# Radius of convergence / endpoints

• Apr 26th 2009, 04:25 PM
VkL
I am really having trouble with this problem. The n'th term is given in the problem,

http://www.webassign.net/www22/symIm...fc23e2e01e.gif
(a) Determine the radius of convergence of the series.
(b) What are the endpoints of the interval of convergence?
left endpoint = x =
right endpoint = x =
Does the series converge at the left endpoint?
Does the series converge at the right endpoint?

I did the ratio test and got [(-1^n)*(x^n+1) / (n+1)] * [n / -1^(n-1) * x^n]

I get infinity when i get an x in the numerator when i take the limit. Usually the x's cancel out. is this a special case? maybe i am doing something wrong, or don't know something. And I have no clue on how to find the end points even.

• Apr 26th 2009, 05:21 PM
skeeter
Quote:

Originally Posted by VkL
I am really having trouble with this problem. The n'th term is given in the problem,

http://www.webassign.net/www22/symIm...fc23e2e01e.gif
(a) Determine the radius of convergence of the series.
(b) What are the endpoints of the interval of convergence?
left endpoint = x =
right endpoint = x =
Does the series converge at the left endpoint?
Does the series converge at the right endpoint?

I did the ratio test and got [(-1^n)*(x^n+1) / (n+1)] * [n / -1^(n-1) * x^n]

I get infinity when i get an x in the numerator when i take the limit. Usually the x's cancel out. is this a special case? maybe i am doing something wrong, or don't know something. And I have no clue on how to find the end points even.

$\displaystyle \lim_{n \to \infty} \left|\frac{(-1)^n x^{n+1}}{n+1} \cdot \frac{n}{(-1)^{n-1} x^n}\right| < 1$

since we're working with the absolute value of the ratio, the (-1) factors can be ignored. simplifying ...

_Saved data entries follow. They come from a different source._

O 6.224 -1.142 -3.183
O 9.815 6.497 -3.072
O 6.074 10.112 -2.957
O 9.905 2.598 -2.881
O 6.475 6.068 -2.908
O 6.089 2.756 -2.769
O 9.861 9.743 -2.817
O 2.831 2.837 -2.668
O 4.634 8.065 -2.506
O 4.413 0.73 -2.355
O 8.178 4.324 -2.406
O 7.816 1.044 -2.298
O 11.749 8.118 -2.329
O 7.886 8.259 -2.145
O 4.479 4.849 -2.039
O 8.021 11.264 -2.032
Hf 6.113 11.616 -1.524
Hf 2.591 0.835 -1.406
Hf 6.392 4.532 -1.42
Hf 9.796 7.991 -1.434
Hf 9.863 4.297 -1.263
Hf 6.128 1.087 -1.142
Hf 2.718 4.419 -1.088
O 10.32 6.173 -0.622
W 6.481 8.182 -0.568
O 2.622 2.51 -0.238
O 6.205 2.907 -0.174
O 6.182 6.116 -0.134
O 6.158 10.207 -0.076
O 0.875 0.618 0.096
O 4.458 8.288 0.094
O 8.187 4.56 0.168
O 8.411 7.684 0.224
O 4.162 4.483 0.543
Hf 4.401 6.451 1.1
Hf 7.779 6.193 1.444
O 5.97 6.091 2.484
O 4.427 8.147 2.681

A periodic cell (Hf19O40W, charge -4), relaxed in HSE06:
60
Lattice="3.5764 7.1528 -5.2019 3.5764 7.1528 5.2019 7.1528 -3.5764 -5.2019" pbc="T T T"
O 9.878 2.578 -8.203
O 8.012 4.282 -7.554
Hf 9.842 4.42 -6.68
Hf 6.312 4.611 -6.293
O 6.601 2.728 -5.628
O 9.542 2.751 -5.625
O 10.167 6.162 -5.619
O 13.763 9.796 -5.648
O 6.268 6.5 -5.335
O 11.667 8.086 -4.971
O 8.127 0.813 -4.9
O 8.026 4.688 -4.918
O 8.347 7.979 -4.776
O 4.817 4.484 -4.746
Hf 11.762 6.04 -4.172
Hf 8.048 2.72 -4.038
Hf 4.473 6.407 -4.002
Hf 7.864 9.827 -3.854
Hf 7.898 -0.907 -3.842
Hf 11.502 9.787 -3.798
Hf 4.262 2.751 -3.734
Hf 7.969 6.332 -3.672
O 9.833 2.61 -2.988
O 6.259 2.812 -3.003
O 6.109 -0.777 -2.853
O 9.904 6.269 -2.909
O 9.675 9.701 -2.942
O 6.119 10.074 -2.891
O 6.153 6.05 -2.82
O 2.437 2.85 -2.697
O 4.353 8.07 -2.61
O 7.918 1.028 -2.351
O 8.115 4.469 -2.385
O 11.563 8.285 -2.257
O 4.442 1.167 -2.193
O 7.858 8.009 -2.173
O 8.113 11.623 -2.226
O 4.382 4.257 -2.14
Hf 6.275 4.363 -1.506
Hf 2.593 0.937 -1.445
Hf 9.757 8.129 -1.364
Hf 6.157 11.669 -1.448
Hf 9.854 4.509 -1.307
Hf 6.23 0.87 -1.213
Hf 2.58 4.43 -1.188
W 6.467 7.877 -0.353
O 6.278 2.743 -0.282
O 9.798 6.311 -0.315
O 2.796 2.522 -0.219
O 6.416 10.055 -0.214
O 6.122 5.768 -0.035
O 0.822 1.032 0.087
O 4.471 7.729 0.096
O 8.327 4.351 0.233
O 8.403 8.259 0.385
O 4.061 4.47 0.451
Hf 7.941 6.287 1.084
Hf 4.651 6.14 1.456
O 6.396 6.162 2.602
O 4.451 7.955 2.691

A periodic cell (Hf19O40W, charge +2), relaxed in DD-RSH-CAM:
60
Lattice="3.5764 7.1528 -5.2019 3.5764 7.1528 5.2019 7.1528 -3.5764 -5.2019" pbc="T T T"
O 9.89 2.834 -8.066
O 7.989 4.429 -7.549
Hf 6.229 4.447 -6.5
Hf 9.783 4.433 -6.515
O 6.225 6.231 -5.503
O 13.352 9.869 -5.463
O 6.164 2.678 -5.444
O 9.919 2.68 -5.444
O 9.867 6.192 -5.385
O 8.013 0.939 -4.995
O 4.347 4.446 -5.003
O 8.077 4.423 -4.994
O 11.69 7.999 -4.937
O 8.035 8.025 -4.819
Hf 4.489 6.193 -3.952
Hf 8.036 9.901 -3.954
Hf 8.073 -0.814 -3.922
Hf 4.486 2.709 -3.872
Hf 8.053 2.682 -3.863
Hf 8.03 6.175 -3.927
Hf 11.628 9.837 -3.928
Hf 11.566 6.262 -3.814
O 6.263 6.021 -2.958
O 6.263 10.076 -2.956
O 2.679 2.602 -2.896
O 9.839 2.551 -2.865
O 6.263 2.81 -2.865
O 9.788 9.687 -2.863
O 6.335 -1.08 -2.797
O 9.765 6.448 -2.799
O 7.956 0.918 -2.361
O 4.422 4.448 -2.39
O 8.146 4.447 -2.362
O 8.104 11.645 -2.39
O 11.692 8.092 -2.349
O 4.562 0.843 -2.25
O 4.753 8.038 -2.121
O 7.77 8.061 -2.11
Hf 6.278 4.429 -1.387
Hf 6.247 11.667 -1.386
Hf 2.686 0.895 -1.33
Hf 2.723 4.49 -1.299
Hf 9.907 8.085 -1.32
Hf 6.292 0.84 -1.171
Hf 9.809 4.531 -1.171
W 6.261 8.046 -1.095
O 6.237 6.347 -0.385
O 6.258 9.746 -0.383
O 2.714 2.709 -0.3
O 6.316 2.653 -0.26
O 9.795 6.332 -0.181
O 4.586 4.495 0.198
O 7.975 4.524 0.265
O 0.9 0.917 0.378
O 7.871 8.038 0.398
O 4.611 8.056 0.386
Hf 4.461 6.234 1.325
Hf 8.111 6.256 1.395
O 6.264 6.341 2.306
O 4.385 8.099 2.951

A periodic cell (Hf19O40W, charge +1, net moment 1 μB), relaxed in DD-RSH-CAM:
60
Lattice="3.5764 7.1528 -5.2019 3.5764 7.1528 5.2019 7.1528 -3.5764 -5.2019" pbc="T T T"
O 9.862 2.792 -8.057
O 8.024 4.469 -7.526
Hf 9.867 4.449 -6.496
Hf 6.272 4.458 -6.487
O 6.248 6.247 -5.501
O 13.35 9.868 -5.456
O 6.205 2.699 -5.445
O 9.884 2.665 -5.446
O 9.847 6.235 -5.404
O 4.364 4.466 -4.954
O 8.01 0.921 -4.947
O 8.079 4.442 -4.949
O 8.038 8.04 -4.87
O 11.692 8.003 -4.917
Hf 8.081 -0.849 -3.916
Hf 4.482 2.704 -3.885
Hf 8.05 2.681 -3.859
Hf 4.486 6.236 -3.904
Hf 8.02 6.211 -3.917
Hf 11.626 9.837 -3.911
Hf 8.037 9.859 -3.903
Hf 11.55 6.26 -3.825
O 2.671 2.581 -2.916
O 9.847 2.573 -2.862
O 6.251 2.793 -2.861
O 6.264 6.031 -2.936
O 9.814 9.729 -2.853
O 6.259 10.066 -2.936
O 6.336 -1.029 -2.809
O 9.763 6.397 -2.81
O 4.548 0.862 -2.29
O 7.981 0.937 -2.326
O 4.406 4.431 -2.346
O 8.12 4.43 -2.328
O 11.653 8.051 -2.324
O 8.118 11.665 -2.345
O 4.671 8 -2.207
O 7.853 8.098 -2.201
Hf 6.258 4.43 -1.364
Hf 6.267 11.666 -1.365
Hf 2.684 0.893 -1.347
Hf 2.676 4.48 -1.284
Hf 9.814 8.069 -1.294
Hf 6.281 0.861 -1.209
Hf 9.821 4.505 -1.209
W 6.261 8.048 -1.114
O 6.209 6.343 -0.372
O 6.293 9.752 -0.368
O 2.69 2.691 -0.298
O 6.315 2.651 -0.252
O 9.819 6.283 -0.202
O 4.569 4.474 0.247
O 0.899 0.901 0.33
O 7.97 4.518 0.283
O 8.015 8.031 0.308
O 4.49 8.062 0.304
Hf 4.465 6.236 1.316
Hf 8.128 6.258 1.38
O 6.275 6.364 2.283
O 4.398 8.08 2.911

A periodic cell (Hf19O40W, net moment 2 μB), relaxed in DD-RSH-CAM:
60
Lattice="3.5764 7.1528 -5.2019 3.5764 7.1528 5.2019 7.1528 -3.5764 -5.2019" pbc="T T T"
O 9.845 2.716 -8.083
O 8.041 4.459 -7.528
Hf 6.27 4.469 -6.504
Hf 9.858 4.47 -6.513
O 6.256 2.689 -5.483
O 9.841 2.672 -5.483
O 6.255 6.249 -5.463
O 9.838 6.266 -5.487
O 13.398 9.843 -5.481
O 8.035 0.891 -4.926
O 4.43 4.465 -4.919
O 8.06 4.47 -4.926
O 8.033 8.047 -4.936
O 11.662 8.034 -4.926
Hf 8.058 -0.898 -3.902
Hf 4.469 2.673 -3.91
Hf 8.049 2.68 -3.9
Hf 11.626 6.246 -3.91
Hf 4.483 6.26 -3.892
Hf 8.04 6.259 -3.9
Hf 8.038 9.831 -3.892
Hf 11.625 9.833 -3.906
O 6.269 -0.935 -2.887
O 2.684 2.666 -2.871
O 6.256 2.696 -2.881
O 9.841 2.67 -2.882
O 9.829 6.297 -2.887
O 9.828 9.799 -2.88
O 6.263 6.232 -2.839
O 6.258 9.859 -2.839
O 4.482 0.884 -2.344
O 8.041 0.897 -2.325
O 4.462 4.471 -2.319
O 8.059 4.467 -2.325
O 4.528 8.042 -2.338
O 7.995 8.049 -2.338
O 11.634 8.056 -2.326
O 8.061 11.622 -2.319
Hf 2.686 0.892 -1.304
Hf 6.262 0.899 -1.304
Hf 2.676 4.469 -1.302
Hf 6.26 4.486 -1.296
Hf 9.839 4.46 -1.304
W 6.261 8.045 -1.299
Hf 9.817 8.044 -1.31
Hf 6.264 11.603 -1.296
O 2.69 2.688 -0.261
O 6.277 2.67 -0.279
O 9.837 6.247 -0.285
O 6.259 6.31 -0.266
O 6.264 9.78 -0.267
O 4.453 8.046 0.234
O 8.069 8.044 0.234
O 0.91 0.891 0.266
O 4.514 4.473 0.282
O 8.011 4.479 0.275
Hf 4.477 6.264 1.293
Hf 8.049 6.266 1.292
O 6.262 6.274 2.331
O 4.466 8.055 2.858

A periodic cell (Hf19O40W, charge -1, net moment 3 μB), relaxed in DD-RSH-CAM:
60
Lattice="3.5764 7.1528 -5.2019 3.5764 7.1528 5.2019 7.1528 -3.5764 -5.2019" pbc="T T T"
O 9.831 2.726 -8.058
O 8.051 4.52 -7.486
Hf 9.948 4.48 -6.565
Hf 6.298 4.472 -6.41
O 6.233 2.638 -5.477
O 9.849 2.73 -5.481
O 9.835 6.215 -5.466
O 6.304 6.331 -5.502
O 13.411 9.774 -5.464
O 8.104 0.912 -4.897
O 4.593 4.51 -4.938
O 7.955 4.461 -4.876
O 11.497 8.046 -4.871
O 8.109 8.067 -4.913
Hf 8.086 -0.901 -3.929
Hf 4.424 2.736 -3.935
Hf 8.032 2.686 -3.855
Hf 4.463 6.275 -3.897
Hf 7.988 6.272 -3.922
Hf 11.55 6.27 -3.86
Hf 8.054 9.823 -3.884
Hf 11.622 9.82 -3.893
O 6.237 5.969 -2.976
O 6.266 10.134 -3
O 6.317 -0.953 -2.864
O 2.646 2.556 -2.932
O 9.857 2.635 -2.898
O 6.211 2.711 -2.888
O 9.758 6.311 -2.859
O 9.838 9.803 -2.852
O 4.349 4.386 -2.35
O 4.518 0.854 -2.312
O 7.996 0.981 -2.285
O 8.068 4.365 -2.265
O 4.602 8.023 -2.335
O 11.611 8.006 -2.302
O 7.914 8.085 -2.325
O 8.147 11.695 -2.349
Hf 2.666 0.897 -1.42
Hf 6.184 4.445 -1.412
Hf 9.723 8.038 -1.351
Hf 6.294 11.643 -1.423
Hf 6.257 0.905 -1.221
Hf 2.628 4.483 -1.21
Hf 9.813 4.452 -1.216
W 6.26 8.041 -0.962
O 2.612 2.624 -0.321
O 6.263 2.734 -0.255
O 9.826 6.298 -0.267
O 6.319 9.995 -0.282
O 6.234 6.083 -0.249
O 0.82 0.879 0.279
O 4.354 4.433 0.255
O 8.007 8.032 0.285
O 4.51 8.055 0.277
O 8.196 4.452 0.353
Hf 4.491 6.207 1.277
Hf 8.085 6.234 1.346
O 6.267 6.362 2.296
O 4.397 8.067 2.879

A periodic cell (Hf19O40W, charge -2), relaxed in DD-RSH-CAM:
60
Lattice="3.5764 7.1528 -5.2019 3.5764 7.1528 5.2019 7.1528 -3.5764 -5.2019" pbc="T T T"
O 9.841 2.894 -8.153
O 7.961 4.466 -7.544
Hf 9.987 4.528 -6.698
Hf 6.269 4.397 -6.353
O 9.522 6.275 -5.739
O 9.908 2.811 -5.525
O 6.388 6.283 -5.509
O 13.293 9.705 -5.456
O 6.299 2.529 -5.418
O 8.065 8.161 -4.954
O 7.899 4.398 -4.858
O 8.258 0.908 -4.796
O 4.656 4.419 -4.768
O 11.275 8.075 -4.836
Hf 4.328 2.429 -4.171
Hf 8.063 6.29 -4.085
Hf 8.062 -1.048 -4.028
Hf 11.618 9.876 -3.893
Hf 7.894 2.652 -3.807
Hf 4.561 6.169 -3.751
Hf 11.74 6.359 -3.788
Hf 8.007 9.893 -3.757
O 6.262 -1.126 -3.122
O 9.8 6.415 -3.042
O 9.902 2.611 -2.86
O 6.398 6.014 -2.935
O 6.173 10.03 -2.868
O 2.789 2.737 -2.754
O 6.07 2.733 -2.801
O 9.847 9.725 -2.824
O 4.42 0.754 -2.42
O 4.676 8.071 -2.38
O 7.895 1.04 -2.251
O 8.127 4.284 -2.294
O 7.912 8.073 -2.329
O 11.727 8.085 -2.307
O 4.43 4.802 -2.084
O 8.073 11.363 -2.122
Hf 6.197 11.636 -1.469
Hf 2.636 0.868 -1.357
Hf 6.312 4.547 -1.386
Hf 9.782 7.969 -1.438
Hf 6.155 1.08 -1.19
Hf 9.869 4.332 -1.246
Hf 2.683 4.46 -1.104
W 6.461 8.181 -0.888
O 10.301 6.19 -0.56
O 2.63 2.584 -0.235
O 6.196 2.874 -0.186
O 6.211 6.276 -0.186
O 6.096 10.086 -0.129
O 8.343 7.703 0.141
O 0.918 0.688 0.184
O 8.156 4.54 0.23
O 4.391 8.247 0.158
O 4.26 4.513 0.476
Hf 4.403 6.449 1.151
Hf 7.867 6.181 1.451
O 6.065 6.179 2.399
O 4.447 8.119 2.75

A periodic cell (Hf19O40W, charge -1, net moment 1 μB), relaxed in DD-RSH-CAM:
60
Lattice="3.5764 7.1528 -5.2019 3.5764 7.1528 5.2019 7.1528 -3.5764 -5.2019" pbc="T T T"
O 9.787 2.789 -8.074
O 7.935 4.482 -7.546
Hf 9.841 4.524 -6.63
Hf 6.245 4.449 -6.342
O 9.545 6.305 -5.692
O 6.283 2.574 -5.451
O 9.802 2.787 -5.451
O 6.364 6.308 -5.461
O 13.385 9.698 -5.427
O 11.514 8.011 -4.963
O 8.044 8.186 -4.99
O 8.16 0.909 -4.87
O 7.927 4.451 -4.874
O 4.706 4.444 -4.711
Hf 8.018 -0.98 -4.02
Hf 4.509 2.528 -4.011
Hf 8.061 6.342 -4.021
Hf 8.041 2.68 -3.861
Hf 11.613 9.836 -3.912
Hf 11.754 6.307 -3.823
Hf 4.492 6.222 -3.742
Hf 8.003 9.87 -3.745
O 6.23 -1.101 -3.076
O 9.849 6.459 -3.075
O 9.864 9.717 -2.876
O 9.883 2.601 -2.818
O 2.808 2.663 -2.805
O 6.199 2.765 -2.82
O 6.346 6.216 -2.811
O 6.154 9.876 -2.808
O 4.482 0.807 -2.418
O 4.506 7.985 -2.395
O 7.994 8.101 -2.398
O 7.924 0.943 -2.328
O 8.157 4.42 -2.33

$\displaystyle \lim_{n \to \infty} \left|\frac{x \cdot n}{n+1}\right| < 1$

$\displaystyle |x| \lim_{n \to \infty} \frac{n}{n+1} < 1$

$\displaystyle |x| \cdot 1 < 1$

$\displaystyle -1 < x < 1$

I leave you to check the endpoints for possible convergence.
• Apr 26th 2009, 09:52 PM
VkL
on step 3, why was the absolute value of x taken out of the limit?
• Apr 26th 2009, 10:04 PM
redsoxfan325
Quote:

Originally Posted by VkL
on step 3, why was the absolute value of x taken out of the limit?

Because $\displaystyle n>0$, so it is irrelevant.

For the endpoints, plugging in $\displaystyle 1$ gives you $\displaystyle \sum_{n=1}^{\infty}\frac{(-1)^n}{n}$. This is the alternating harmonic series, so what can we say about it?

Plugging in $\displaystyle -1$ gives you $\displaystyle \sum_{n=1}^{\infty}\frac{-1}{n}$. This is the negative harmonic series, so what can we say about it?

Spoiler:
The first one converges (to $\displaystyle \ln 2$) and the second one diverges. So this power series converges on $\displaystyle x=(-1,1]$.